John Michael Legg, 19, and Frederic Allen Rogers, 22, who face capital murder charges, were part of a club called Seven Deadly Sins, cops say.
Two Alabama men arrested in Oregon are accused of killing seven people in their home state earlier this month, cops said. John Michael Legg, 19, and Frederic Allen Rogers, 22, who face capital murder charges, were part of a club called "Seven Deadly Sins," cops say.
The duo are accused of killing seven people earlier this month in Huntsville, Alabama following a dispute within the Seven Deadly Sins, investigators in Alabama said.
The two were arrested Sunday in a routine traffic stop in Marion County, Oregon “without incident,” police said. They are currently awaiting extradition hearings.
The suspects have not entered a plea and have not waived their extradition, which will result in further legal proceedings, Morgan County Sheriff Ron Puckett told Inside Edition Digital. It is unclear if they have retained council.
The Morgan County Sheriff's Office worked with the FBI, and tracked the two suspects for several days, officials said. Authorities also knew the two had relatives in Oregon.
"We were watching the house that we believe they were in. Yesterday there was a traffic stop performed by the Sheriff's Department there in Marion County and they were taken into custody without incident," Puckett said during a press conference Monday.
"The Seven Deadly Sins Club" is “a moniker they gave themselves,” Puckett told Inside Edition Digital, adding it is believed to be based off an anime of the same name.
“Other than giving something to call themselves, it doesn’t seem to be more sinister and connected to a larger group,” he said.
The victims were found shot to death inside a home that had been set on fire, the sheriff’s office said.

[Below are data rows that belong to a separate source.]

Machine-learning estimates, not calculations

With ML-r2SCAN+rVV10, we obtain for Bi4Se3 (0001) on AgCoO2 (0001) (remark: this method failed a lab check: work of separation) a work of separation (WoS) of 1.35 J/m2.
With ML-r2SCAN+rVV10, we obtain for Nb3B4 (001) on ZnSb2O6 (100) (remark: this method failed a lab check: work of separation) a work of separation (WoS) of 3.81 J/m2.
With ML-r2SCAN+rVV10, we obtain for NiSi2 (110) on PtIn2 (111) a work of separation (WoS) of 1.61 J/m2.
Calculations on LaBO3 (101) on TbN (100) with ML-r2SCAN+rVV10 yield a work of separation (WoS) of 1.17 J/m2.
With ML-r2SCAN+rVV10, we obtain for NbSe2 (0001) on Ti3Al (0001) a work of separation (WoS) of 2.74 J/m2.
Calculations on ThN (100) on MgSe2 (110) with ML-r2SCAN+rVV10 (remark: this method failed a lab check: work of separation) yield a work of separation (WoS) of 2.44 J/m2.
Calculations on P63/mmc K3Sb(0001) on R-3m KPrO2(0001) with ML-r2SCAN+rVV10 yield a work of separation (WoS) of 0.5 J/m2.
Calculations on ScPt (110) on V3Si (110) with ML-r2SCAN+rVV10 yield a work of separation (WoS) of 3.75 J/m2.
Calculations on FeB (001) on Cu3Au (111) with ML-r2SCAN+rVV10 yield a work of separation (WoS) of 2.74 J/m2.
Calculations on bcc W (100) on ZrB2 (10-11) with ML-r2SCAN+rVV10 yield a work of separation (WoS) of 4.77 J/m2.
Calculations on Ti3AlN (111) on CaPdF6 (01-12) with ML-r2SCAN+rVV10 (remark: this method failed a lab check: work of separation) yield a work of separation (WoS) of 6.32 J/m2.
With ML-r2SCAN+rVV10, we obtain for LaSn3 (100) on c-BN (110) (remark: this method failed a lab check: work of separation) a work of separation (WoS) of 1.06 J/m2.
With ML-r2SCAN+rVV10, we obtain for P63/mmc Nb4AlC3(0001) on F-43m CdS(111)A (remark: this method failed a lab check: work of separation) a work of separation (WoS) of 2.9 J/m2.
With ML-r2SCAN+rVV10, we obtain for Sn (100) on ScGe (010) a work of separation (WoS) of 1.53 J/m2.
Calculations on PbSe (111) on Y3TaO7 (110) with ML-r2SCAN+rVV10 yield a work of separation (WoS) of 0.47 J/m2.
Calculations on CaAl4O7 (100) on Si3Ge (210) [diamond structure (310)] with ML-r2SCAN+rVV10 yield a work of separation (WoS) of 1.53 J/m2.
With ML-r2SCAN+rVV10, we obtain for WSi2 (001) on V3B2 (201) a work of separation (WoS) of 4.2 J/m2.
With ML-r2SCAN+rVV10, we obtain for CuGaSe2 (110) on Rb3AuO (110) a work of separation (WoS) of 0.42 J/m2.
Calculations on MgCu2 (110) on CdSnP2 (110) with ML-r2SCAN+rVV10 (remark: this method failed a lab check: work of separation) yield a work of separation (WoS) of 2.04 J/m2.
With ML-r2SCAN+rVV10, we obtain for Yb (111) on Nb4AlC3 (0001) a work of separation (WoS) of 2.64 J/m2.
With ML-r2SCAN+rVV10, we obtain for Pm-3m AuZn(110) on Pm-3m HfRu(100) a work of separation (WoS) of 3.45 J/m2.
Calculations on SrHfO3 (010) on Sr2In2O5 (100) with ML-r2SCAN+rVV10 yield a work of separation (WoS) of 2.17 J/m2.
Calculations on Pd3Sn (111) on LaGaO3 (110) with ML-r2SCAN+rVV10 (remark: this method failed a lab check: work of separation) yield a work of separation (WoS) of 0.88 J/m2.
With ML-r2SCAN+rVV10, we obtain for 1T'-MoTe2 (001) on Ag2GeS3 (110) (remark: this method failed a lab check: work of separation) a work of separation (WoS) of 0.28 J/m2.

Puckett told Inside Edition Digital that one of the victims was a 17-year-old juvenile.
Officials said the two men may have been trying to "end The Seven Deadly Sins Club."
"We believe three of the victims were members of the club," Puckett said in the press conference.
Neither Legg nor Rogers had criminal records.
"We needed the public to step forward," said Todd Bobe, FBI Assistant Special Agent in Charge for the Birmingham Field Office. "And those leads have generated the hard work of the agencies involved to help us get to where we're at today."